Oil firms seek higher margins amid rising costs

In a letter to OGRA, Oil Marketing Association of Pakistan proposes revised margin of Rs19.52 per litre citing operational challenges and financial strain 

Oil marketing companies (OMCs) have approached the Oil & Gas Regulatory Authority (OGRA) to request an increase in their margins up to Rs 19.52 per litre for petrol and diesel, attributing the need to critical operational challenges and escalating financial pressures.

As per news reports, in a formal letter to the Chairperson of OGRA, the Oil Marketing Association of Pakistan (OMAP) stressed the regulated nature of the industry and the necessity for margins that reflect licensing conditions and operational realities, while ensuring reasonable returns to shareholders.

OMAP detailed several ongoing challenges that have pushed the petroleum sector to the brink, warning of potentially severe consequences if these issues remain unaddressed.
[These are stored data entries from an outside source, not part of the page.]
Calculated properties

Formula & Space group & Functional & Result & experiment \\
\hline
ordered Mg0.75Cd0.25O & Pmn21 & Boltzmann equation in r2SCAN & off-diagonal share of the lattice thermal conductivity at 300 K from r2SCAN Boltzmann transport 1.40 %; κL anisotropy (max/min) at 300 K from the r²SCAN phonon BTE 1.38; minimum over directions of the lattice thermal conductivity κl at 300 K from r2SCAN Boltzmann transport 18.24 W m-1 K-1; ⟨Γ/ω⟩ (phonon BTE, r2SCAN, 300 K) 0.73 %; average lattice thermal conductivity at 300 K from the Boltzmann transport equation with r2SCAN 21.40 W m-1 K-1 & - \\
BeGeP2 & I-42d & Boltzmann equation in r2SCAN & off-diagonal share of the lattice thermal conductivity at 300 K from r2SCAN Boltzmann transport 0.41 %; κL anisotropy (max/min) at 300 K from the r²SCAN phonon BTE 1.05; minimum over directions of the lattice thermal conductivity κl at 300 K from r2SCAN Boltzmann transport 66.47 W m-1 K-1; average frequency-normalised phonon broadening at 300 K at the r2SCAN level 0.2 %; average lattice thermal conductivity at 300 K from the Boltzmann transport equation with r2SCAN 67.61 W m-1 K-1 & - \\
4H-zinc sulfide & P63mc & Boltzmann equation in r2SCAN & off-diagonal share of the lattice thermal conductivity at 300 K from r2SCAN Boltzmann transport 0.52 %; κL anisotropy (max/min) at 300 K from the r²SCAN phonon BTE 1.05; minimum over directions of the lattice thermal conductivity κl at 300 K from r2SCAN Boltzmann transport 29.92 W m-1 K-1; ⟨Γ/ω⟩ (phonon BTE, r2SCAN, 300 K) 1.83 %; average lattice thermal conductivity at 300 K from the Boltzmann transport equation with r2SCAN 30.88 W m-1 K-1 & ZnS (cubic, F-43m): thermal conductivity = 27 W/(m K) (300 K) \\
BeCN2 & I-4m2 & Boltzmann equation in r2SCAN & off-diagonal share of the lattice thermal conductivity at 300 K from r2SCAN Boltzmann transport 1.00 %; κL anisotropy (max/min) at 300 K from the r²SCAN phonon BTE 1.27; minimum over directions of the r2SCAN lattice thermal conductivity (LTC) at 300 K 50.0 W m-1 K-1; ⟨Γ/ω⟩ (phonon BTE, r2SCAN, 300 K) 0.60 %; average lattice thermal conductivity at 300 K from the Boltzmann transport equation with r2SCAN 58.89 W m-1 K-1 & - \\
Sb2TeSe2 & C2/m & Boltzmann equation in r2SCAN+rVV10 & off-diagonal share of the lattice thermal conductivity at 300 K from r2SCAN Boltzmann transport 15.68 %; κL anisotropy (max/min) at 300 K from the r²SCAN phonon BTE 3.00; minimum over directions of the lattice thermal conductivity κl at 300 K from r2SCAN Boltzmann transport 0.49 W m-1 K-1; ⟨Γ/ω⟩ (phonon BTE, r2SCAN, 300 K) 4.75 %; average lattice thermal conductivity at 300 K from the Boltzmann transport equation with r2SCAN 0.94 W m-1 K-1 & - \\
ZnInPS & R3m & Boltzmann equation in r2SCAN & off-diagonal share of the lattice thermal conductivity at 300 K from r2SCAN Boltzmann transport 0.55 %; κL anisotropy (max/min) at 300 K from the r²SCAN phonon BTE 1.22; minimum over directions of the lattice thermal conductivity κl at 300 K from r2SCAN Boltzmann transport 12.29 W m-1 K-1; ⟨Γ/ω⟩ (phonon BTE, r2SCAN, 300 K) 2.02 %; average lattice thermal conductivity at 300 K from the Boltzmann transport equation with r2SCAN 13.21 W m-1 K-1 & - \\
Hg4BeIn2Te8 & I-4m2 & Boltzmann equation in r2SCAN+rVV10 & off-diagonal share of the lattice thermal conductivity at 300 K from r2SCAN Boltzmann transport 17.47 %; κL anisotropy (max/min) at 300 K from the r²SCAN phonon BTE 1.07; minimum over directions of the lattice thermal conductivity κl at 300 K from r2SCAN Boltzmann transport 0.60 W m-1 K-1; ⟨Γ/ω⟩ (phonon BTE, r2SCAN, 300 K) 5.03 %; average lattice thermal conductivity at 300 K from the Boltzmann transport equation with r2SCAN 0.63 W m-1 K-1 & - \\
Y2SiS & I41/amd & Boltzmann equation in r2SCAN & off-diagonal share of the lattice thermal conductivity at 300 K from r2SCAN Boltzmann transport 1.19 %; ⟨Γ/ω⟩ (phonon BTE, r2SCAN, 300 K) 0.78 % & - \\
lanthanum lutetium oxide (LaLuO3) & Pnma & Boltzmann equation in r2SCAN & off-diagonal share of the lattice thermal conductivity at 300 K from r2SCAN Boltzmann transport 16.13 %; κL,max/κL,min (r2SCAN, 300 K) 1.05; minimum over directions of the r2SCAN lattice thermal conductivity (LTC) at 300 K 2.79 W m-1 K-1; average frequency-normalised phonon broadening at 300 K at the r2SCAN level 4.1 %; average lattice thermal conductivity at 300 K from the Boltzmann transport equation with r2SCAN 2.86 W m-1 K-1 & - \\
MgZnSeS & P3m1 & Boltzmann equation in r2SCAN+rVV10 & off-diagonal share of the lattice thermal conductivity at 300 K from r2SCAN Boltzmann transport 0.44 %; κL anisotropy (max/min) at 300 K from the r²SCAN phonon BTE 1.39; minimum over directions of the lattice thermal conductivity κl at 300 K from r2SCAN Boltzmann transport 13.60 W m-1 K-1; ⟨Γ/ω⟩ (phonon BTE, r2SCAN, 300 K) 1.02 %; average lattice thermal conductivity at 300 K from the Boltzmann transport equation with r2SCAN 17.10 W m-1 K-1 & - \\
Mg3Te2Se & Cc & Boltzmann equation in r2SCAN+rVV10 & off-diagonal share of the lattice thermal conductivity at 300 K from r2SCAN Boltzmann transport 1.20 %; κL anisotropy (max/min) at 300 K from the r²SCAN phonon BTE 1.15; minimum over directions of the lattice thermal conductivity κl at 300 K from r2SCAN Boltzmann transport 7.85 W m-1 K-1; ⟨Γ/ω⟩ (phonon BTE, r2SCAN, 300 K) 0.77 %; average lattice thermal conductivity at 300 K from the Boltzmann transport equation with r2SCAN 8.56 W m-1 K-1 & - \\
barium cerium sulfide (Ba3CeS7) & Imm2 & Boltzmann equation in r2SCAN+rVV10 & off-diagonal share of the lattice thermal conductivity at 300 K from r2SCAN Boltzmann transport 4.81 %; κL anisotropy (max/min) at 300 K from the r²SCAN phonon BTE 1.43; minimum over directions of the lattice thermal conductivity κl at 300 K from r2SCAN Boltzmann transport 1.87 W m-1 K-1; ⟨Γ/ω⟩ (phonon BTE, r2SCAN, 300 K) 1.88 %; average lattice thermal conductivity at 300 K from the Boltzmann transport equation with r2SCAN 2.33 W m-1 K-1 & - \\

According to the association, the cost of maintaining a 20-day stock is approximately Rs3.45 per litre, exacerbated by mandatory minimum stock requirements that add about Rs1.50 per litre.
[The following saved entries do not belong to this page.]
Computed values

| Formula | Symmetry | Case | Functional | Remark | Result | measured |
|---|---|---|---|---|---|---|
| ZnScMg₂ | P4mm | - | PET-OMat-S (machine-learned potential) | - | Voigt–Reuss–Hill shear modulus 29.63 GPa; modulus of elasticity (Hill average) 73.86 GPa; second-order elastic constant C11 77.45 GPa; second-order elastic constant C12 26.22 GPa; second-order elastic constant C13 41.54 GPa; second-order elastic constant C33 63.60 GPa | - |
| Cd₂MgO₃ | P3̄m1 | -0.75% biaxial strain in the (0001) plane | PET-OMat-S (machine-learned potential) | - | isotropic average of the lattice thermal conductivity tensor at 300 K 4.936 W/(m K); in-plane (⊥ c) lattice thermal conductivity at 300 K 5.151 W/(m K); κ_L along the c axis at 300 K 4.507 W/(m K); lattice thermal conductivity (κ_xx + κ_yy + κ_zz)/3 at 300 K with one isotope per element 4.998 W/(m K) | - |
| Cs2Hg3Hf2S8 | P-1 | - | DFT (PBEsol) | doubtful | hole effective mass m_h* harmonically averaged over directions 3.253 m0 | - |
| ordered Cd₀.₅Zn₀.₅Sn₀.₅Ge₀.₅Se₂ | Pm | - | DFT (r2SCAN) | doubtful | average high-frequency dielectric constant 9.576; direction-averaged n(0) 3.095 | - |
| Hf₃S₄Se₂ | Cm | - | rVV10 | - | volume 23.8 Å^3/atom | - |
| PtRhIrTi | Pmmm | - | vdW-DF3-opt2 | - | volume 14.4 Å^3/atom | - |
| In₂AuAg | P3̄m1 | on the lattice of PdAuIn2 | rSCAN | - | electronic density of states near the Fermi level (within about 0.2 eV) 0.383 states/eV per atom; mean Fermi speed 11.13 10⁵ m/s | - |
| RhClBr₂ | C2/m | - | HSE06+D3 | - | computed band gap 2.78 eV | - |
| W₃V₅ | Cmmm | - | AM05 | - | volume 13.9 Å^3/atom | - |
| ordered In₀.₅Ga₀.₅Te | Cm | - | PET-OMat-S (machine-learned potential) | - | formation energy from the elements -0.29 eV per atom | - |
| TaBa₂NO₃ | Cmcm | - | SCAN | - | computed band gap 1.36 eV | - |
| VTi₃Si₂ | Cmmm | - | hybrid DFT (HSE06) | - | computed band gap 0.00 eV | - |
| BiSbO₃ | Pna2₁ | -3% uniaxial strain along [100] | DFT (r2SCAN) | without LO-TO splitting | top zone-centre optical mode 670 cm-1 | - |
| LuSc3S4F4 | I4mm | - | DFT (PBEsol) | - | polycrystalline longitudinal sound velocity 6.401 km/s; aggregate shear-wave velocity V_S 3.529 km/s; Debye temperature derived from elastic moduli 488.2 K | - |
| TlHBr | Immm | - | AM05 | - | computed band gap 2.71 eV | - |
| tetragonal VLaO₄ | I4₁/amd | +3% uniaxial strain along [001] | SCAN0 | - | computed minimum direct energy gap 5.527 eV | - |
| GeSiC2 | P-6m2 | at 1.5 GPa | HSE06+D3(BJ) | - | computed minimum direct energy gap 2.355 eV | - |
| Pd2AgGa2 | P-3m1 | - | DFT (PBEsol) | without LO-TO splitting | top zone-centre optical mode 226 cm-1 | - |
| SrMgCd5 | I-4m2 | - | PET-MAD-S 1.6 (machine-learned potential) | - | wavenumber of the lowest-lying optical phonon at the Brillouin zone centre (negative if imaginary) 54.86 cm-1 | - |
| CuPdHf | P4/nmm | - | hybrid DFT (HSE06) | - | volume 16.2 Å^3/atom | - |
| Au₂BaGe₂ | I4/mmm | - | mBEEF | - | electronic density of states near the Fermi level (within about 0.2 eV) 0.363 states/eV per atom | - |
| In4TeSe2S | Cm | - | rVV10 | without LO-TO splitting | top zone-centre optical mode 246 cm-1 | - |
| cubic CdS | F4̄3m | +2.25% shear strain between [001] and [110] | PET-OMat-S (machine-learned potential) | - | elastic strain energy 1.064 meV/atom; shear stress σ_s 0.580 GPa | - |
| Al₄Ga₂N₃As₃ | Cm | +1.6% uniaxial strain along [100] | HISS | doubtful: this method may have relaxed the cell to another structure than the given one | computed minimum direct energy gap 1.190 eV; elastic strain energy -5.705 meV/atom; σ_uniaxial (tensile > 0) -4.991 GPa | - |
| Cu₂BeCl₄ | I4̄2m | at 16 GPa | hybrid DFT (HSE06) | - | computed minimum direct energy gap 4.541 eV | - |
| Al2WO6 | P-31m | at 7.5 GPa | hybrid DFT (HSE06) | - | computed band gap 3.88 eV | - |
| ordered In₀.₆Ga₀.₄As₀.₈P₀.₂ | R3m | - | hybrid DFT (HSE06) | - | computed band gap 0.53 eV | - |
| TiW₃ | Fm3̄m | on the lattice of W3Mo | DFT (PBEsol) | - | electron-phonon mass enhancement parameter λ 0.346; electronic MFP λ_e (T = 300 K) 10.10 nm | - |
| GaCaN | P4/nmm | - | DFT (r2SCAN) | - | volume 16.0 Å^3/atom | volume 16.05 Å³/atom (diffraction) |
| SnCa₂P₂ | Cmc2₁ | - | DFT (r2SCAN) | - | volume 24.5 Å^3/atom | - |
| Y₂C electride | - | - | DFT-LDA | - | electronic density of states near the Fermi level (within about 0.2 eV) 0.939 states/eV per atom; mean Fermi speed 2.348 10⁵ m/s | - |
| AuCs₄I₂Cl | P2/m | - | mBEEF | - | volume 54.1 Å^3/atom | - |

The association further noted a significant increase in LC confirmation costs over the past year, which has surged by 6-10% for imports, adding an estimated Rs1.61 per litre to costs. This rise is based on a 60-day LC at an import value of Rs200 per litre, assuming half of the imports are affected.

Additional financial burdens include a turnover tax of 0.5%, contributing about Rs1.37 per litre to operational costs. Demurrage charges related to foreign exchange rate fluctuations also add approximately Rs0.5 per litre.

OMCs are also dealing with higher operating expenses across selling, marketing, and administration due to inflation, high energy costs, and increased utility expenses. These expenses amount to an estimated Rs5.65 per litre sold. 

The financial strain is compounded by substantial funds tied up in IFEM, creating a liquidity crunch and incurring an extra cost of approximately Rs0.75 per litre. Delays in sales tax adjustments and increased handling costs add about Rs0.90 and Rs1.25 per litre sold, respectively.

To address these challenges, OMAP has proposed a revised OMC margin of Rs19.52 per litre, arguing that this adjustment is essential for the sustainability and operational efficiency of OMCs in Pakistan.